Fossils, it turns out, are a bit like loose teeth: When they start wiggling, it’s time for them to come out.

So, paleontologists with the Museums of Western Colorado knew Monday that a burlap- and plaster-wrapped jacket containing about two vertebrae and parts of ribs from an apatosaurus was ready to come out because it wiggled.

Friday morning a team of museum personnel, volunteers and officials with the Bureau of Land Management gathered at the Mygatt-Moore Quarry in Rabbit Valley and carefully lifted the jacket from the spot where the bones had rested for more than 100 million years.

As a bonus, when that jacket came out, another jacket that abutted the first one started wiggling, so it came out, too. That jacket also contains some sauropod vertebrae and ribs, said Julia McHugh, the museum’s curator of paleontology. Sauropods are a group of long-necked, quadrupedal plant eaters.

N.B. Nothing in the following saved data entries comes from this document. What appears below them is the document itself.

How well do first-principles methods describe Cu3(PO4)2 (P-1)?

Formation energy. In the lab it is -2231.4 kJ/mol, or -1.779 eV/atom (formation enthalpy, 298 K). Calculations give -1.772 eV/atom with r2SCAN+U, -1.668 eV/atom with DFT (r2SCAN) and -1.707 eV/atom with r2SCAN+rVV10.

Volume. Measurements give 10.82 Å³/atom (diffraction). Calculations give 10.71 Å³/atom with r2SCAN+rVV10, 10.84 Å³/atom with r2SCAN+U and 10.95 Å³/atom with DFT (r2SCAN).

Static dielectric constant. Measurements give 7.33 (polycrystal, microwave measurement at 10.18 GHz). Calculations give 7.54 with r2SCAN and HSE06.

Sr4V2O4(Se2O5)(SeO3)4 (Fdd2): calculated and measured properties

### Volume
| source | value | notes |
|---|---|---|
| optB88-vdW | 14.89 Å³/atom | calculated |
| BEEF-vdW | 16.34 Å³/atom | calculated |
| PBE0 | 15.53 Å³/atom | calculated |
| HSE06 hybrid DFT | 15.58 Å³/atom | calculated |
| HSEsol | 14.68 Å³/atom | calculated |
| r²SCAN+D4 | 14.68 Å³/atom | calculated |
| MS2 | 15.19 Å³/atom | calculated |
| optB86b-vdW | 14.73 Å³/atom | calculated |
| DFT (PBE) | 16.09 Å³/atom | calculated |
| r²SCANh | 14.97 Å³/atom | calculated |
| r2SCAN meta-GGA | 15.04 Å³/atom | calculated |
| rev-vdW-DF2 | 14.83 Å³/atom | calculated |
| DFT (PBEsol) | 14.84 Å³/atom | calculated |
| DFT-LDA | 13.74 Å³/atom | calculated |
| lab | 14.90 Å³/atom | 296 K, diffraction |

### Band gap
| source | value | notes |
|---|---|---|
| DFT (PBE) | 2.68 eV | calculated |
| TASK, on the r²SCAN structure | 3.31 eV | calculated |
| vdW-DF-cx | 2.67 eV | calculated |
| r2SCAN meta-GGA | 3.00 eV | calculated |
| PBE0 | 5.01 eV | calculated |
| rVV10 | 2.53 eV | calculated |
| r²SCAN with its own U and V, on the r²SCAN structure | 3.79 eV | calculated |
| r²SCAN+DMFT at 600 K, paramagnetic, on the r²SCAN structure | 3.20 eV | calculated |
| HSE06 with spin-orbit coupling, on the r²SCAN structure | 4.14 eV | calculated |
| DFT (PBEsol) | 2.69 eV | calculated |
| HLE17, on the r²SCAN structure | 2.80 eV | calculated |
| HSE06 hybrid DFT | 4.15 eV | calculated |
| DFT-LDA | 2.61 eV | calculated |
| an optimally tuned hybrid with spin-orbit coupling, on the r²SCAN structure | 5.25 eV | calculated |
| lab | 2.66 eV | powder, UV-vis diffuse reflectance |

How well do first-principles methods describe rock-salt CaO (Fm-3m)?

Longitudinal speed of sound
- calculated, PBE: 7.882 km/s
- calculated, LAK: 8.21 km/s
- calculated, HSE06: 8.115 km/s
- calculated, PBEsol: 8.067 km/s
- calculated, r2SCAN+rVV10, from the elastic constants: 8.25 km/s
- calculated, r2SCAN: 8.226 km/s
- calculated, AM05: 7.94 km/s
- calculated, r2SCAN+D3(BJ): 8.3 km/s
- calculated, RPBE: 7.63 km/s
- calculated, r2SCAN+D3: 8.26 km/s
- calculated, SCAN: 8.22 km/s
- calculated, revTPSS: 8.01 km/s
- calculated, rev-vdW-DF2: 8.03 km/s
- calculated, LDA: 8.294 km/s
- measured: 7.945 km/s (lime, polycrystal, 298 K, 98% dense, ultrasonic interferometry)
- measured: 8.12 km/s (298 K)
- measured: 8.211 km/s (rock salt, 298 K, Hill average of single-crystal constants, pulse ultrasonics)

Electronic dielectric constant
- calculated, r2SCAN: 3.52
- calculated, r2SCAN0: 3.21
- calculated, PBEsol+D3(BJ): 3.887
- calculated, HSEsol: 3.38
- calculated, r2SCAN+D4: 3.525
- calculated, PBE: 3.782
- calculated, PBE0: 3.32
- calculated, HSE06+D3: 3.36
- calculated, r2SCAN+D3(BJ): 3.53
- calculated, PBEsol: 3.852
- calculated, LDA: 3.879
- calculated, r2SCAN with independent particles and HSE06's gap: 3.3
- calculated, r2SCAN+D3: 3.53
- calculated, HSE06: 3.34
- measured: 3.27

How well do first-principles methods describe Cs2LiVS4 (Fddd)?

Volume
- calculated, MACE-MPA-0 (machine-learned potential): 32.98 Å³/atom
- calculated, LDA: 27.6 Å³/atom
- calculated, PBEsol: 29.72 Å³/atom
- calculated, PBE: 31.93 Å³/atom
- calculated, r2SCAN+rVV10: 29.99 Å³/atom
- calculated, r2SCAN: 31.25 Å³/atom
- calculated, PET-OMat-S (machine-learned potential): 32.27 Å³/atom
- measured: 29.98 Å³/atom (diffraction)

C12H8N4O14Pr2 (C2/c): calculated and measured properties

Volume: calculated: r2SCAN+rVV10 11.65 Å³/atom | measured: 12.00 Å³/atom (293 K, diffraction)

Al2(HPO3)3 (P63/m): calculated and measured properties

Volume: calculated: MACE-MPA-0 (machine-learned potential) 11.78 Å³/atom; DFT (PBE) 11.85 Å³/atom; r2SCAN meta-GGA 11.23 Å³/atom; r2SCAN+rVV10 10.89 Å³/atom | lab: 11.14 Å³/atom (293 K, diffraction)
Lattice constant c: calculated: DFT (PBE) 7.192 Å | lab: 7.086 Å (293 K, diffraction); 7.124 Å (291 K, diffraction)
Lattice constant a: calculated: DFT (PBE) 8.042 Å | lab: 7.858 Å (293 K, diffraction)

The vertebrae and ribs were discovered in the mid-2000s, McHugh said, but were covered back up when paleontologists and volunteers discovered a massive sauropod femur in 2010. That 6-foot, 7-inch femur, one of the biggest finds at the quarry, was removed in June 2014. Last summer, work began again on uncovering the vertebrae and ribs.

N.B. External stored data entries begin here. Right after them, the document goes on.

La3CuSnS7 (P63): theory against experiment

Lattice constant a. Calculations give 10.34 Å with r2SCAN meta-GGA and 10.34 Å with HSE06 hybrid DFT. Experiment gives 10.27 Å (hexagonal) and 10.317 Å (hexagonal).

Lattice constant c. Calculations give 6.134 Å with r2SCAN meta-GGA and 6.086 Å with HSE06 hybrid DFT. In the lab it is 6.027 Å (hexagonal) and 6.01 Å (hexagonal).

Density. Calculations give 4.82 g/cm³ with r2SCAN meta-GGA, 4.857 g/cm³ with HSE06 hybrid DFT and 4.83 g/cm³ with r2SCANh. Measurements give 4.922 g/cm³ (hexagonal, calculated from X-ray cell).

Benchmark for C12H18NiO4 (P-1)

Volume: lab: 9.21 Å³/atom (293 K, diffraction) | calculated: r²SCAN+rVV10 8.36 Å³/atom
C4H15B11Br6Si (P-1): calculated and measured properties

Volume
- lab: 13.51 Å³/atom (150 K, diffraction)
- calculated, r2SCAN+rVV10: 13.15 Å³/atom
- calculated, HSE06+D3: 13.62 Å³/atom
- calculated, PET-MAD-S 1.6+D3(BJ) (machine-learned potential): 13.27 Å³/atom
- calculated, rVV10: 13.03 Å³/atom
How well do first-principles methods describe C5H9NOS (P21/c)?

### Volume
| source | value | notes |
|---|---|---|
| r2SCAN+rVV10 | 9.71 Å³/atom | calculated |
| lab | 10.31 Å³/atom | 213 K, diffraction |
Benchmark for C14H24CoN2O15P4 (C2/c)

Volume
- calculated, r2SCAN+rVV10: 9.331 Å³/atom
- calculated, rVV10: 9.551 Å³/atom
- lab: 9.67 Å³/atom (293 K, diffraction)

They were in “what we call a big bone jumble,” McHugh explained. “They’re criss-crossing and lying over the top of each other, so we spend a lot of time breaking the big jumble into smaller chunks.”

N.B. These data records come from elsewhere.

Lattice constant a: calculated and measured

### high-temperature hexagonal CsCuCl3 (P63/mmc)
| source | value | notes |
|---|---|---|
| GGA-PBE | 7.343 Å | calculated |
| experiment | 7.212 Å | α, single crystal, 430 K, X-ray diffraction |
| experiment | 7.245 Å | α, hexagonal perovskite, 466 K |

### Cs2MnCl6 (Fm-3m)
| source | value | notes |
|---|---|---|
| HSE06 hybrid DFT | 10.45 Å | calculated |
| r2SCAN meta-GGA | 10.28 Å | calculated |
| GGA-PBEsol | 10.11 Å | calculated |
| experiment | 10.17 Å | K2PtCl6 type, X-ray powder diffraction |

### HfFe6Ge6 (P6/mmm)
| source | value | notes |
|---|---|---|
| GGA-PBE | 5.055 Å | calculated |
| GGA-PBEsol | 4.965 Å | calculated |
| experiment | 5.045 Å | X-ray diffraction |
| experiment | 5.059 Å | powder X-ray diffraction |
| experiment | 5.025 Å | diffraction |
| experiment | 5.016 Å | diffraction |

### epsilon-Co (P4132)
| source | value | notes |
|---|---|---|
| GGA-PBEsol | 5.956 Å | calculated |
| experiment | 6.097 Å | ε (β-Mn type) |

### BaMg4Ge3 (P4/mmm)
| source | value | notes |
|---|---|---|
| r2SCAN meta-GGA | 4.632 Å | calculated |
| experiment | 4.633 Å | - |

### Pb2NiWO6 (Fm-3m)
| source | value | notes |
|---|---|---|
| r2SCAN meta-GGA | 7.947 Å | calculated |
| PBE+U | 8.056 Å | calculated |
| experiment | 7.977 Å | cubic form |

### UPtSn (F-43m)
| source | value | notes |
|---|---|---|
| GGA-PBEsol | 6.568 Å | calculated |
| experiment | 6.617 Å | MgAgAs type, X-ray diffraction |
| experiment | 6.611 Å | - |

### Ca2ZnGe2O7 (P-421m)
| source | value | notes |
|---|---|---|
| r2SCAN meta-GGA | 7.972 Å | calculated |
| experiment | 7.95 Å | melilite type, high-temperature polymorph, average structure of incommensurate phase |

### CaCuSb (P63/mmc)
| source | value | notes |
|---|---|---|
| GGA-PBEsol | 4.409 Å | calculated |
| r2SCAN meta-GGA | 4.432 Å | calculated |
| experiment | 4.44 Å | single crystal, single-crystal X-ray photographs |
| experiment | 4.451 Å | diffraction |

### pyrite-type SiP2 (Pa-3)
| source | value | notes |
|---|---|---|
| GGA-PBEsol | 5.693 Å | calculated |
| r2SCAN meta-GGA | 5.724 Å | calculated |
| HSE06 hybrid DFT | 5.689 Å | calculated |
| experiment | 5.705 Å | pyrite |
| experiment | 5.691 Å | diffraction |
| experiment | 5.707 Å | 298 K, diffraction |
| experiment | 5.704 Å | cubic pyrite-type, powder X-ray diffraction |

### NaHF2 (R-3m)
| source | value | notes |
|---|---|---|
| GGA-PBE | 3.535 Å | calculated |
| GGA-PBEsol | 3.487 Å | calculated |
| r2SCAN meta-GGA | 3.426 Å | calculated |
| experiment | 3.468 Å | 298 K, X-ray powder diffraction with a tungsten internal standard |
| experiment | 3.474 Å | diffraction |

### Tl3V5O14 (P31m)
| source | value | notes |
|---|---|---|
| PBE+U | 8.82 Å | calculated |
| experiment | 8.74 Å | 296 K, diffraction |

### Sr3NiIrO6 (R-3c)
| source | value | notes |
|---|---|---|
| GGA-PBEsol | 9.472 Å | calculated |
| PBE+U | 9.673 Å | calculated |
| r2SCAN meta-GGA | 9.611 Å | calculated |
| experiment | 9.609 Å | rhombohedral K4CdCl6-type spin chain, powder, 2 K, hexagonal setting, neutron diffraction |
| experiment | 9.578 Å | K4CdCl6 type |
| experiment | 9.61 Å | rhombohedral chain structure (K4CdCl6-type), 100 K, hexagonal setting, neutron powder diffraction |
| experiment | 9.619 Å | powder X-ray diffraction |

### ThNiSn (F-43m)
| source | value | notes |
|---|---|---|
| r2SCAN meta-GGA | 6.561 Å | calculated |
| experiment | 6.544 Å | diffraction |
| experiment | 6.54 Å | diffraction |

### ZnMnO3 (R-3)
| source | value | notes |
|---|---|---|
| PBE+U | 5.047 Å | calculated |
| r2SCAN meta-GGA | 4.947 Å | calculated |
| GGA-PBEsol | 4.939 Å | calculated |
| experiment | 4.965 Å | trigonal |

### Lu4PdCd (F-43m)
| source | value | notes |
|---|---|---|
| GGA-PBEsol | 13.17 Å | calculated |
| experiment | 13.386 Å | Guinier powder X-ray diffraction |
Benchmark for C8H3B2Br4MnO3 (P-1)

Volume. Calculations give 16.52 Å³/atom with r²SCAN+rVV10. Experiment gives 17.44 Å³/atom (173 K, diffraction).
Benchmark for Cs2KLaF6 (Fm-3m)

Lattice constant a. Calculations give 9.787 Å with HSE. In the lab it is 9.65 Å (cubic elpasolite).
vacancy-ordered double perovskite Cs2WBr6 (Fm-3m): calculated and measured properties

Volume
- experiment: 34.34 Å³/atom (diffraction)
- calculated, GGA-PBE: 37.66 Å³/atom

Formation energy
- experiment: -1132 kJ/mol, or -1.304 eV/atom (formation enthalpy, single crystal, 298 K)
- calculated, GGA-PBE: -1.12 eV/atom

How well do first-principles methods describe Zn2Ti3O8 (P4332)?

Density. Calculations give 4.58 g/cm³ with r2SCANh, 4.54 g/cm³ with r2SCAN+U, 4.55 g/cm³ with DFT-r2SCAN and 4.53 g/cm³ with DFT-HSE06. Measurements give 4.52 g/cm³ (ordered spinel, X-ray density).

Li6Ho(BO3)3 (P21/c): theory against experiment

Volume: calculated: r2SCAN 9.76 Å³/atom | expt.: 9.96 Å³/atom (diffraction)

Benchmark for C5H3Br2Cl2HgN (P21/c)

### Volume
| source | value | notes |
|---|---|---|
| r2SCAN+rVV10 | 16.98 Å³/atom | calculated |
| lab | 17.93 Å³/atom | 293 K, diffraction |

A lot of that work involves undercutting the soft shale beneath the bones “until it looks like a mushroom,” McHugh said, a technique called pedestaling. It’s at that point that the jacket usually starts to wiggle. The bones are wrapped in several layers of plaster and burlap to help them safely make the trip to Dinosaur Journey in Fruita.

The bones are approximately 152 million years old, McHugh said, having laid in their bed of mudstone and shale — in the Brushy Basin member of the Morrison Formation — since the late Jurassic.

“I think everything we’re finding at Mygatt-Moore died in that area,” McHugh said. “The environment would have been marshy land with a high water table. There wasn’t a river or lake that was tumbling bones.”

After the dig season ends in August, lab work on the bones will begin. McHugh said she expects that to take up to two years, work that will include removing the rest of the rock from around the bones and piecing broken bones back together. Then, the bones will be catalogued into the museum’s database and made available for scientific research.

“Some may end up on display in our exhibit hall,” she said. “We try to rotate stuff on a regular basis.”

Once the lab work begins, visitors to Dinosaur Journey will be able to watch the process from the second-floor observation deck.